**Work task**
Once a line is found to contain "MACE", copy it out of the listing.

**Excerpted data**
______

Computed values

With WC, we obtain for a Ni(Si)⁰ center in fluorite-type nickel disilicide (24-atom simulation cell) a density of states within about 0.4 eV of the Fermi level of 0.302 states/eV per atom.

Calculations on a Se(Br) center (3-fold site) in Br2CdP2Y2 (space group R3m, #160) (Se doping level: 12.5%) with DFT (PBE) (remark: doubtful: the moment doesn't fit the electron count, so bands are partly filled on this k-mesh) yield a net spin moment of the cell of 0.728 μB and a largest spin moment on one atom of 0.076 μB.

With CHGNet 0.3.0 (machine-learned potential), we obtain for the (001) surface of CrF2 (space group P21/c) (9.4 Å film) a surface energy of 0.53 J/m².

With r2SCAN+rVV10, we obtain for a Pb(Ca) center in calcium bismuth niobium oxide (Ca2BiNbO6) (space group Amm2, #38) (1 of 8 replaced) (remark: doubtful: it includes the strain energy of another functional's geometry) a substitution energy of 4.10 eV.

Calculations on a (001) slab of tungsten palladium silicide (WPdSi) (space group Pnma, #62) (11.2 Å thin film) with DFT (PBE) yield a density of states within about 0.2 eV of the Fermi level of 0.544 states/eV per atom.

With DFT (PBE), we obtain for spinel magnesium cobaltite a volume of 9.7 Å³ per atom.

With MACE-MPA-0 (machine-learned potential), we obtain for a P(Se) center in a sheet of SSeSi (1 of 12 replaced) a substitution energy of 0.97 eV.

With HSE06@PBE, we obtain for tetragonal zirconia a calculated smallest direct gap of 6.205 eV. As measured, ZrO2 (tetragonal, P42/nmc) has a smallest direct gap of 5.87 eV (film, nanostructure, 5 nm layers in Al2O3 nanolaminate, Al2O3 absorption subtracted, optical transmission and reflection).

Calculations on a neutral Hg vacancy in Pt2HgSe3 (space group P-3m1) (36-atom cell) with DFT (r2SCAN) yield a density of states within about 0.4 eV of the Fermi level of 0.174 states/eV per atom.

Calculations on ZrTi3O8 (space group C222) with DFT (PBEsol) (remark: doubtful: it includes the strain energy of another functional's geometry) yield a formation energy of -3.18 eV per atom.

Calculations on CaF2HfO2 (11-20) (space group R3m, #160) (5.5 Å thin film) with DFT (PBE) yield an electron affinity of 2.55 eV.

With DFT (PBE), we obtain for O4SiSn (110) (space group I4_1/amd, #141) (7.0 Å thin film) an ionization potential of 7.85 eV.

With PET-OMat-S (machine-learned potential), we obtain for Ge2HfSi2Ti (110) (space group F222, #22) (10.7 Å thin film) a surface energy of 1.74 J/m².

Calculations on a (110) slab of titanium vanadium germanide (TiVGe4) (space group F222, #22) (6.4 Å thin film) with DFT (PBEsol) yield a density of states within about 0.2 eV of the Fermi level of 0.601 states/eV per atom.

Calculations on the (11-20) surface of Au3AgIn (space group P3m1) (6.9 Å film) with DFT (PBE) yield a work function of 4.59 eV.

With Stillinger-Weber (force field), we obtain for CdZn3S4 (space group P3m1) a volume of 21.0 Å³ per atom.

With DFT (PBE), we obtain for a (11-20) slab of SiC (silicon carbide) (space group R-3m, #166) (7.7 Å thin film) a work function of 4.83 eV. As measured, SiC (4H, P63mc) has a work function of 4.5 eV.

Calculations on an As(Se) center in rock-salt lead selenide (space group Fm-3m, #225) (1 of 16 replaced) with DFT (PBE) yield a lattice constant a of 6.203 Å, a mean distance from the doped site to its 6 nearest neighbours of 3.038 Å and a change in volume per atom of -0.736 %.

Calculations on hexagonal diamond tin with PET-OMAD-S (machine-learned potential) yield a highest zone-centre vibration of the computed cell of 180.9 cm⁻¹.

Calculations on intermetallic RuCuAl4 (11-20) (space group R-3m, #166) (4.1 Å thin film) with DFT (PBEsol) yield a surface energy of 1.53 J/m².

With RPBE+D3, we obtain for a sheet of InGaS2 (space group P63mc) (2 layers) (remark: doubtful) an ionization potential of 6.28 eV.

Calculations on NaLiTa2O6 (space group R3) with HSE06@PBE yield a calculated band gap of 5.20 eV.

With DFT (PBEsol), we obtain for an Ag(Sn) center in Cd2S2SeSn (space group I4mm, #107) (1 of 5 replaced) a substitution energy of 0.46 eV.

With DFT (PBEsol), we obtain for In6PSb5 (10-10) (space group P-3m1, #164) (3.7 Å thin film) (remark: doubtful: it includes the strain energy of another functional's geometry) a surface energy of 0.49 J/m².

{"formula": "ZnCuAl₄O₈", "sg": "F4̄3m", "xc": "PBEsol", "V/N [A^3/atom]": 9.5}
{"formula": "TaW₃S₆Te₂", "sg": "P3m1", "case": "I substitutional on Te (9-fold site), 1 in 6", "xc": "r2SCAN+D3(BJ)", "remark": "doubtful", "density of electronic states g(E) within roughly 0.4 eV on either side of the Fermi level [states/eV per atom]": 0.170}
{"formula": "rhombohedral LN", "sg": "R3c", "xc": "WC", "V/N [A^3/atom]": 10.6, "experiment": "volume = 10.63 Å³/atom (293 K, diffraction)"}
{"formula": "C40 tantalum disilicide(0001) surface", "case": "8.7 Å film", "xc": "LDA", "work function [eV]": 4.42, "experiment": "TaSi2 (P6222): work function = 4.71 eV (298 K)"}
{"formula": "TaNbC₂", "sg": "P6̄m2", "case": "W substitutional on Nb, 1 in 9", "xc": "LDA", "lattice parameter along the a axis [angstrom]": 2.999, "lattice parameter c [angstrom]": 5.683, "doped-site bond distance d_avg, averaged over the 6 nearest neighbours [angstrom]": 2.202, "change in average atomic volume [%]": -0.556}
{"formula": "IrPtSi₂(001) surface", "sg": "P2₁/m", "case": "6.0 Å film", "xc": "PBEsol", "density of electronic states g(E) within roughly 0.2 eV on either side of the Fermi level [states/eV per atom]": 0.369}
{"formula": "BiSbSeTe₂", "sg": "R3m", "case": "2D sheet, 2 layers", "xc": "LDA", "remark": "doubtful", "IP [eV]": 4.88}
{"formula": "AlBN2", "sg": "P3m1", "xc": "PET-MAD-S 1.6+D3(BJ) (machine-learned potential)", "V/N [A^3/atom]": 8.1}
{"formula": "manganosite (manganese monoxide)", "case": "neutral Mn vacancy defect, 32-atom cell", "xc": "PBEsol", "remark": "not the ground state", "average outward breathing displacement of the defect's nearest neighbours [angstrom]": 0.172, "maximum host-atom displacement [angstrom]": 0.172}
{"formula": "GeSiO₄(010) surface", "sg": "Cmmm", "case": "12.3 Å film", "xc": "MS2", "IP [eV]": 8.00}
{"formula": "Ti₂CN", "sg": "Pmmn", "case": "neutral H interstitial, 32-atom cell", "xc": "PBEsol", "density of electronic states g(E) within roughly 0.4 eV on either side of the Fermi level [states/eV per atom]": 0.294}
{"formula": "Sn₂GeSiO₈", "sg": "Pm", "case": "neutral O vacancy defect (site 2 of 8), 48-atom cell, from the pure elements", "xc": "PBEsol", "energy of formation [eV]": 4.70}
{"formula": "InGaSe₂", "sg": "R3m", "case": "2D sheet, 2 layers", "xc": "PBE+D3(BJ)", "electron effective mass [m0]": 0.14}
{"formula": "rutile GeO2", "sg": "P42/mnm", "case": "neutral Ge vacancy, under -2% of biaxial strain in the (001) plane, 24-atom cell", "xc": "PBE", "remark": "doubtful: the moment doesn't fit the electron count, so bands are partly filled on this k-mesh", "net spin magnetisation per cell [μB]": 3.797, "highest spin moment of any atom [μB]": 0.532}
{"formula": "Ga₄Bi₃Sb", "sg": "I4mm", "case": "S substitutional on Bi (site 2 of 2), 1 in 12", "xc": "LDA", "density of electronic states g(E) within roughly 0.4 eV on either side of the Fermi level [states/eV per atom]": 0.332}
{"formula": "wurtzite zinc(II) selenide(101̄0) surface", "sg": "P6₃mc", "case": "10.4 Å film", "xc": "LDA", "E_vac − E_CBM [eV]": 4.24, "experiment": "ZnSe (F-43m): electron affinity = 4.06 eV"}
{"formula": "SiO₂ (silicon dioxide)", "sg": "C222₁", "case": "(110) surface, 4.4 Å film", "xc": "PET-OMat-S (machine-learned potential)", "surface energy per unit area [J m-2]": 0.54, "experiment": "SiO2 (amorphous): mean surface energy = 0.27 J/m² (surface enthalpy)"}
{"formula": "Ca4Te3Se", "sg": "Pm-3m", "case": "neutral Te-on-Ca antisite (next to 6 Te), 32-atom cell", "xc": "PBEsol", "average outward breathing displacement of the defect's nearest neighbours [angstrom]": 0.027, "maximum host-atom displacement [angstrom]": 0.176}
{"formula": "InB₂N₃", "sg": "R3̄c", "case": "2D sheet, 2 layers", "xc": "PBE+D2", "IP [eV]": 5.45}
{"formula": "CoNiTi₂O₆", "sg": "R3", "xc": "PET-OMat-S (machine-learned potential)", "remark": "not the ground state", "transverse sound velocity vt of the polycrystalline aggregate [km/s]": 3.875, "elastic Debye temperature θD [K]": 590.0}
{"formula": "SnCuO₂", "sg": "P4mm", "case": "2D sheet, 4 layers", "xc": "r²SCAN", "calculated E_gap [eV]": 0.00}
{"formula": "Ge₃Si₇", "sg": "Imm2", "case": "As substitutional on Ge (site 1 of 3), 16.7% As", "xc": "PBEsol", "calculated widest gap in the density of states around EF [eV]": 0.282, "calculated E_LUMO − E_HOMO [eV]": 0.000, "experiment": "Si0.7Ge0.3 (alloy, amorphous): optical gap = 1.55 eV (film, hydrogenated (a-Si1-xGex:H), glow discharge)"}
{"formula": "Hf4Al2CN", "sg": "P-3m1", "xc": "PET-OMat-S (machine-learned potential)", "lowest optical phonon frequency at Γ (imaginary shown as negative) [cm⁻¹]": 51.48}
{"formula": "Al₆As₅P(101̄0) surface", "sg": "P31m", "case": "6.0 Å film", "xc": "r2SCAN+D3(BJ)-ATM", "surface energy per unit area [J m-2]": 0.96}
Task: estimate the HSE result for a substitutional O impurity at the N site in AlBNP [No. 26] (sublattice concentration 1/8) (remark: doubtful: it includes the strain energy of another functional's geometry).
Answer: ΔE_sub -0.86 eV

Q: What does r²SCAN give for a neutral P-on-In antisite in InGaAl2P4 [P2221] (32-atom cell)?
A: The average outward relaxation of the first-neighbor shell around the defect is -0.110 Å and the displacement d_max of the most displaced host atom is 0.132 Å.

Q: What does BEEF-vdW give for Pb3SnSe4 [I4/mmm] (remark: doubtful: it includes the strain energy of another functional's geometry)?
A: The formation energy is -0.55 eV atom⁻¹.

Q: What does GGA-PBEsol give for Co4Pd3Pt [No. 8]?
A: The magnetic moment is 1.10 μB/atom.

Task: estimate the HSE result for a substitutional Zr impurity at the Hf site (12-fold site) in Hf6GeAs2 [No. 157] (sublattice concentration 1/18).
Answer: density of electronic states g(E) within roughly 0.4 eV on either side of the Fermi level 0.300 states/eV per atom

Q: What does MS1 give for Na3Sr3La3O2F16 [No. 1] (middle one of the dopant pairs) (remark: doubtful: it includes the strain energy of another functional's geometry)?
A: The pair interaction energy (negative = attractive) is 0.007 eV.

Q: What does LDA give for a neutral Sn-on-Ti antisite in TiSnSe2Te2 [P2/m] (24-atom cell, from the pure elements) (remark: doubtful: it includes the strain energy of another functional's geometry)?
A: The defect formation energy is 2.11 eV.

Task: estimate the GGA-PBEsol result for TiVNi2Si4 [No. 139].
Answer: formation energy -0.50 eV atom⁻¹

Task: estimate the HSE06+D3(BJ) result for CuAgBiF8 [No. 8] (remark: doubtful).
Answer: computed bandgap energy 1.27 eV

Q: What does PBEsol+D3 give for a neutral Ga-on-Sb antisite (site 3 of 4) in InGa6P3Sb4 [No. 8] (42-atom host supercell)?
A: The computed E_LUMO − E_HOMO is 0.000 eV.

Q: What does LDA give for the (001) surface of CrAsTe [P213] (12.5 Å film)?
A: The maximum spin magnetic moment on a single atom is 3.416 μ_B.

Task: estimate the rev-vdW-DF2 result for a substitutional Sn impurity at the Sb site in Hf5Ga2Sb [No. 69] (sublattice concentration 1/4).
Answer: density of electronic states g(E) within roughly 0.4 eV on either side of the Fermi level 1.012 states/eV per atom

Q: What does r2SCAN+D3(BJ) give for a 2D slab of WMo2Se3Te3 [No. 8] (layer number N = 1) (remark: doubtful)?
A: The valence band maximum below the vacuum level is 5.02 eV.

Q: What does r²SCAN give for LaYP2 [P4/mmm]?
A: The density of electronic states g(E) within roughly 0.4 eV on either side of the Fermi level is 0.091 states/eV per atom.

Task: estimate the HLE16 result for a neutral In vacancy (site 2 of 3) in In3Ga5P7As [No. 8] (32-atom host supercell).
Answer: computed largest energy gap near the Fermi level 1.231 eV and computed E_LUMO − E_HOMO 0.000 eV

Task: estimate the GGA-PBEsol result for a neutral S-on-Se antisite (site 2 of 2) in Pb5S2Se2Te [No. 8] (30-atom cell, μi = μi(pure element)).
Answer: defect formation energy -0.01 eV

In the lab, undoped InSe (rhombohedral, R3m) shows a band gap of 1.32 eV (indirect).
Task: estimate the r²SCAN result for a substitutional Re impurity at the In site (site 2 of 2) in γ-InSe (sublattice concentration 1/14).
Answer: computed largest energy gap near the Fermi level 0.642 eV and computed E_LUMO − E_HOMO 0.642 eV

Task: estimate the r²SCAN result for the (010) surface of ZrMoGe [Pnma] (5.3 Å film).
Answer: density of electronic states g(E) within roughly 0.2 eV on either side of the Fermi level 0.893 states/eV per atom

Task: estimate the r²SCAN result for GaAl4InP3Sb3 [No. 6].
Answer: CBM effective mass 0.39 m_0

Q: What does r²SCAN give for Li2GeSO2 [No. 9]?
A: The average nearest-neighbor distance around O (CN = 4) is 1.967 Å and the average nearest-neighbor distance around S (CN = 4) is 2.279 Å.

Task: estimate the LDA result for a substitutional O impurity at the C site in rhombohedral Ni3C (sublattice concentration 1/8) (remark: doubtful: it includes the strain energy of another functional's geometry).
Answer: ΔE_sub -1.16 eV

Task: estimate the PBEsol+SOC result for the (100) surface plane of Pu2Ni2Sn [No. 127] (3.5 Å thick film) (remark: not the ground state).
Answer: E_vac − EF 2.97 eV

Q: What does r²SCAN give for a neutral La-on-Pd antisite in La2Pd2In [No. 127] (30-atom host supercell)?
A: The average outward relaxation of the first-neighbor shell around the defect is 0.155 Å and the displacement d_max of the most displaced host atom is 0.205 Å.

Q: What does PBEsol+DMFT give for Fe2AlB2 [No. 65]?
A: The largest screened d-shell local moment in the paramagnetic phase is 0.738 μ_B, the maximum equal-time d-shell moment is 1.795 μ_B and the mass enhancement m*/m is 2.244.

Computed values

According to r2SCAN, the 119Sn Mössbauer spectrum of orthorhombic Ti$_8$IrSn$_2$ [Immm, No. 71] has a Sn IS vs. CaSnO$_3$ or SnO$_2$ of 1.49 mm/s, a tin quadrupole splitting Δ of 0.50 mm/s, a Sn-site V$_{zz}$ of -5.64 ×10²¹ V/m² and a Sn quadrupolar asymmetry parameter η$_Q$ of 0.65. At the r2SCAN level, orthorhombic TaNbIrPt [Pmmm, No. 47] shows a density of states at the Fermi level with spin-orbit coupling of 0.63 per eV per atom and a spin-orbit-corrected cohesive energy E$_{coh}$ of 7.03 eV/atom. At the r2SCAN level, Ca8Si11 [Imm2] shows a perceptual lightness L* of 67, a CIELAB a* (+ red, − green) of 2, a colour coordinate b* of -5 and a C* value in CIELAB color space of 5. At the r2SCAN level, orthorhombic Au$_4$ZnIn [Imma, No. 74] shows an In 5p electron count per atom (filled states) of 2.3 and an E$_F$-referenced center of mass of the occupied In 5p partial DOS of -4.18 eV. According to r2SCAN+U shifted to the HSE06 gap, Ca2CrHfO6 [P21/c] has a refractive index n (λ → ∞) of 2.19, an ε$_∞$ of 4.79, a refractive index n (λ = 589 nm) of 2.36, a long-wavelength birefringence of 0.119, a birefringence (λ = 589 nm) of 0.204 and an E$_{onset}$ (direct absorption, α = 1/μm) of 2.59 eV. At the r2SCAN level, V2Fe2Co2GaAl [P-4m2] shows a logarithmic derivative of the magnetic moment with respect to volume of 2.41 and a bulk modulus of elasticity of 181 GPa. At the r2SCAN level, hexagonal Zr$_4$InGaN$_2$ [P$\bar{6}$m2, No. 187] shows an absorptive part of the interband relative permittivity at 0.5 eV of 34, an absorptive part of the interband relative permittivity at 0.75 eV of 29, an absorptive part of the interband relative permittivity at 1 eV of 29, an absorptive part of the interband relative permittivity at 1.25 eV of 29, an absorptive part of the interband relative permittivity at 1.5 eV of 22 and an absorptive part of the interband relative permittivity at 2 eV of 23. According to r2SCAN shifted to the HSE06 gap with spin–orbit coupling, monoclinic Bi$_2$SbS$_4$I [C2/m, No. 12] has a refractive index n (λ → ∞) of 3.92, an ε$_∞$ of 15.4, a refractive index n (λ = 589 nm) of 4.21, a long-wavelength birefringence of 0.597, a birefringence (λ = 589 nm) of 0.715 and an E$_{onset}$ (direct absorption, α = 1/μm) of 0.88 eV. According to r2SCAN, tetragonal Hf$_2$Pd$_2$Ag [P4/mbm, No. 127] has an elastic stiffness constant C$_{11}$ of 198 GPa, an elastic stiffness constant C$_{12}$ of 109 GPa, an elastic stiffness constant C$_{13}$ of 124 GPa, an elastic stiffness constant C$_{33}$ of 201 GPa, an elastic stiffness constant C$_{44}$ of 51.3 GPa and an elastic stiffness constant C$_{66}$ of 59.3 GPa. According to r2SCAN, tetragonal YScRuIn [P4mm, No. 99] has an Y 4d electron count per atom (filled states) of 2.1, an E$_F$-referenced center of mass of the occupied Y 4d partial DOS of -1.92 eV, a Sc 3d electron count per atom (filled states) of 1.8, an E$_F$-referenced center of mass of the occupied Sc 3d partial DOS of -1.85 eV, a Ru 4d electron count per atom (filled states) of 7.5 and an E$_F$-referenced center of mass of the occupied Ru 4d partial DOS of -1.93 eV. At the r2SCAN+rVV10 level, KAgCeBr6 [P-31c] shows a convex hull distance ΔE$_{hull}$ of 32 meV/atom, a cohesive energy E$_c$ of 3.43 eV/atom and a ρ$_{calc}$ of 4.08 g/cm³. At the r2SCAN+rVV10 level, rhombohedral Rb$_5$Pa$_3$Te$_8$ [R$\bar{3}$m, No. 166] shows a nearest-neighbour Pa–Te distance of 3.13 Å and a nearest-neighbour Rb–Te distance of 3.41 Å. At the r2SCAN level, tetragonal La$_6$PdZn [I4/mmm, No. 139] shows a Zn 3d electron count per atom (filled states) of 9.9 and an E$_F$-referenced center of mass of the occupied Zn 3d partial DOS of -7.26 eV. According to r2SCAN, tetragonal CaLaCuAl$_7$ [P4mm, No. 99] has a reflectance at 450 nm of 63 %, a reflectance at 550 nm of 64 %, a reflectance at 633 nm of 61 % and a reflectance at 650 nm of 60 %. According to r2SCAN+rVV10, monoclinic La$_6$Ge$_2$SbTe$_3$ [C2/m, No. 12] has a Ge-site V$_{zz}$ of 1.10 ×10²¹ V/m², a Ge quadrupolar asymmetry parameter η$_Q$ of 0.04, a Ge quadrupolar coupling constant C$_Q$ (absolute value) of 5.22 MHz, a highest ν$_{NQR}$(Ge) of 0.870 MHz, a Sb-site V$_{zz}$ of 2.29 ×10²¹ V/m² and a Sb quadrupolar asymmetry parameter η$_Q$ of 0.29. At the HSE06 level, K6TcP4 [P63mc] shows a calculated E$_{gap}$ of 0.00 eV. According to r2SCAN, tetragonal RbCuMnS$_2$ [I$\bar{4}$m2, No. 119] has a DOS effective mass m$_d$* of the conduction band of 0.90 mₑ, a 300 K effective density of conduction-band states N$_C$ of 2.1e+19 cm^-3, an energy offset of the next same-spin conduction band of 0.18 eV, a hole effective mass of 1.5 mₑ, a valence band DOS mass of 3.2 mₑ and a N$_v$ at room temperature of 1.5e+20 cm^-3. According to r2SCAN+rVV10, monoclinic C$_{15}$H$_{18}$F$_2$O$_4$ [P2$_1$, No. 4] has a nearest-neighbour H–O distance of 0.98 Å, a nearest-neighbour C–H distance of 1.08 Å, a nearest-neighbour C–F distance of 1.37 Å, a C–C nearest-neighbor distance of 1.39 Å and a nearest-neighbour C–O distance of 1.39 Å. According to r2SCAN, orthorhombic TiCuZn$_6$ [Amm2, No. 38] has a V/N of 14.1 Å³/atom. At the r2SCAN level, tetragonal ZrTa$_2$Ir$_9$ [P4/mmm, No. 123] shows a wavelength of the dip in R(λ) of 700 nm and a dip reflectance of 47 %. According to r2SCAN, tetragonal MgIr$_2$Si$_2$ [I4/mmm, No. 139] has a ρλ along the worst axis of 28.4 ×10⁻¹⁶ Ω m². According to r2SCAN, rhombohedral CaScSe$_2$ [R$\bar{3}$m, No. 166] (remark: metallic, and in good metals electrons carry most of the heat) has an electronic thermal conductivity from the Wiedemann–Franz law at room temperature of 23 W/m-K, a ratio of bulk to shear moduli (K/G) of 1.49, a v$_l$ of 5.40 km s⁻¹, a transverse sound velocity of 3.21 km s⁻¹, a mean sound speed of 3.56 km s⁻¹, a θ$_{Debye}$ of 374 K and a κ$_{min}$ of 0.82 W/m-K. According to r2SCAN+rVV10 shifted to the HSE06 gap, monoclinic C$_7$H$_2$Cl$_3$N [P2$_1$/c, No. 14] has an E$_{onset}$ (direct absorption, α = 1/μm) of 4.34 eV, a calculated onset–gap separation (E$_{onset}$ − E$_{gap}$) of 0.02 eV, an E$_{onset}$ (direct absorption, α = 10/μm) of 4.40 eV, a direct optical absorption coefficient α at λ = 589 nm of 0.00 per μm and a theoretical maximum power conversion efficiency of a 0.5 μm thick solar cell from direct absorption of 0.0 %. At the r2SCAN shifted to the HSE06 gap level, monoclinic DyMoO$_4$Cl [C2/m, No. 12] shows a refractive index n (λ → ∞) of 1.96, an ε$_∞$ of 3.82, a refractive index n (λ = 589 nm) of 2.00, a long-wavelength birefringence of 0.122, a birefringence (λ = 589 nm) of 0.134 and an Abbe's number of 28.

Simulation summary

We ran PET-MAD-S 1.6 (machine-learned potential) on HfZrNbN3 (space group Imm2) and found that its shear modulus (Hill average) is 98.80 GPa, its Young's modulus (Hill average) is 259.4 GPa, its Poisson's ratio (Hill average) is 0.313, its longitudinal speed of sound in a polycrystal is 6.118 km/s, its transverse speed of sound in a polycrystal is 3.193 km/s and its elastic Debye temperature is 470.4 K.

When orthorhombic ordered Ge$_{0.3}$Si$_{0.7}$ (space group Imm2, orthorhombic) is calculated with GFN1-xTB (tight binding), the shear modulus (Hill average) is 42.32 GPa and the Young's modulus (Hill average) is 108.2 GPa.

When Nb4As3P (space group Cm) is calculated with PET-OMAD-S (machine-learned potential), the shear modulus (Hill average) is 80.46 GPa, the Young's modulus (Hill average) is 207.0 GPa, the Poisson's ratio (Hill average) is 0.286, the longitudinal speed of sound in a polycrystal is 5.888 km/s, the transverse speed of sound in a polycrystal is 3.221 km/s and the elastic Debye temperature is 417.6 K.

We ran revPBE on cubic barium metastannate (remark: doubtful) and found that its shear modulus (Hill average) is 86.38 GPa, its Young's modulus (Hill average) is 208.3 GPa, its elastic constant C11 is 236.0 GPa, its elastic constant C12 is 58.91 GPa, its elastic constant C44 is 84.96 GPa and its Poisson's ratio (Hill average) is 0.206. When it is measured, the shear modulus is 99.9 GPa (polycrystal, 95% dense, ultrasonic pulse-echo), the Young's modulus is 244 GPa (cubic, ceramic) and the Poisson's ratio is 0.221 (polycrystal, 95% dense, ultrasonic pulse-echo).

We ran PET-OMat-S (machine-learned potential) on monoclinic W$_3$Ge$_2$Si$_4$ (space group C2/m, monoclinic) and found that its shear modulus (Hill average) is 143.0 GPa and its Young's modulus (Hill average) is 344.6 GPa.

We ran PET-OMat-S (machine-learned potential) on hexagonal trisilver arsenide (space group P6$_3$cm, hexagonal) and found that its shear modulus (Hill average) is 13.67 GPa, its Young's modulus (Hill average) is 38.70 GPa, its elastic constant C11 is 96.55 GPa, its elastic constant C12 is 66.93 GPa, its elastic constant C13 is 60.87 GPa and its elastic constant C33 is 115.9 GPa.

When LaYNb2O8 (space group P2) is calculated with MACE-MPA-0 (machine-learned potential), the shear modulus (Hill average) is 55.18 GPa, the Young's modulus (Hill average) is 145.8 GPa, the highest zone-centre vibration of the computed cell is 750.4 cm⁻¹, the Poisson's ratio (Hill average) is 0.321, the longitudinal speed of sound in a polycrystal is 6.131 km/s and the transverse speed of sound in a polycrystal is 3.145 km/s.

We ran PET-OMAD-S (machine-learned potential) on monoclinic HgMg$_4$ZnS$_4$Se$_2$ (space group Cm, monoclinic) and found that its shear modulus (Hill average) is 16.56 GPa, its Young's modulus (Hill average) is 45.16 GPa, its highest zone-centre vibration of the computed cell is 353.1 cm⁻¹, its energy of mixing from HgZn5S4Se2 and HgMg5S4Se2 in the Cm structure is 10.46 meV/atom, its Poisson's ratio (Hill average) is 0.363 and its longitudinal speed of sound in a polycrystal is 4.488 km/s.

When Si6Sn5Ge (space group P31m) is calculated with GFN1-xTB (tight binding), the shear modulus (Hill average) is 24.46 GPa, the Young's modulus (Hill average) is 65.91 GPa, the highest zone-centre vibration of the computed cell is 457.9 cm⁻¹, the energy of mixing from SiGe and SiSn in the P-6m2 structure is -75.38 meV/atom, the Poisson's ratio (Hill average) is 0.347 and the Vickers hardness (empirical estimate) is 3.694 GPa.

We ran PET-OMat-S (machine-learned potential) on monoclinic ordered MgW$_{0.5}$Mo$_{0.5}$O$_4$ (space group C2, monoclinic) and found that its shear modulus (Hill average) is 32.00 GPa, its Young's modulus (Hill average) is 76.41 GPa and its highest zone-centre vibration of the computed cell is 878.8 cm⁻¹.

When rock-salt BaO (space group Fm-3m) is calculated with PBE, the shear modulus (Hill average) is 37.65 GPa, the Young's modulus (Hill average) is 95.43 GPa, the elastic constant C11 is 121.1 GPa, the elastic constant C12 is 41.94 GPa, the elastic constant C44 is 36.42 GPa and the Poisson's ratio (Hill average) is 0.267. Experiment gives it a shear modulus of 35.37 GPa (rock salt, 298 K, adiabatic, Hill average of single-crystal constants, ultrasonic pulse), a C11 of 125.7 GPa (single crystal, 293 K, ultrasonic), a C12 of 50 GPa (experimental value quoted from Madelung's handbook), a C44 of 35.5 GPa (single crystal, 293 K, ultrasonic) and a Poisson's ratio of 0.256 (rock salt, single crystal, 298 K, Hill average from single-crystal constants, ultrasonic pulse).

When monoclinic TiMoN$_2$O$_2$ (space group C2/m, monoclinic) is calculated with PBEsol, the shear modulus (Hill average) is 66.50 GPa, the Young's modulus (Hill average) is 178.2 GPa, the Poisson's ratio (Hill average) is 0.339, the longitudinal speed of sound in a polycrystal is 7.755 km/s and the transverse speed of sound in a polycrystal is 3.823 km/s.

______

**Answer for this exercise**
With MACE-MPA-0 (machine-learned potential), we obtain for a P(Se) center in a sheet of SSeSi (1 of 12 replaced) a substitution energy of 0.97 eV.
When LaYNb2O8 (space group P2) is calculated with MACE-MPA-0 (machine-learned potential), the shear modulus (Hill average) is 55.18 GPa, the Young's modulus (Hill average) is 145.8 GPa, the highest zone-centre vibration of the computed cell is 750.4 cm⁻¹, the Poisson's ratio (Hill average) is 0.321, the longitudinal speed of sound in a polycrystal is 6.131 km/s and the transverse speed of sound in a polycrystal is 3.145 km/s.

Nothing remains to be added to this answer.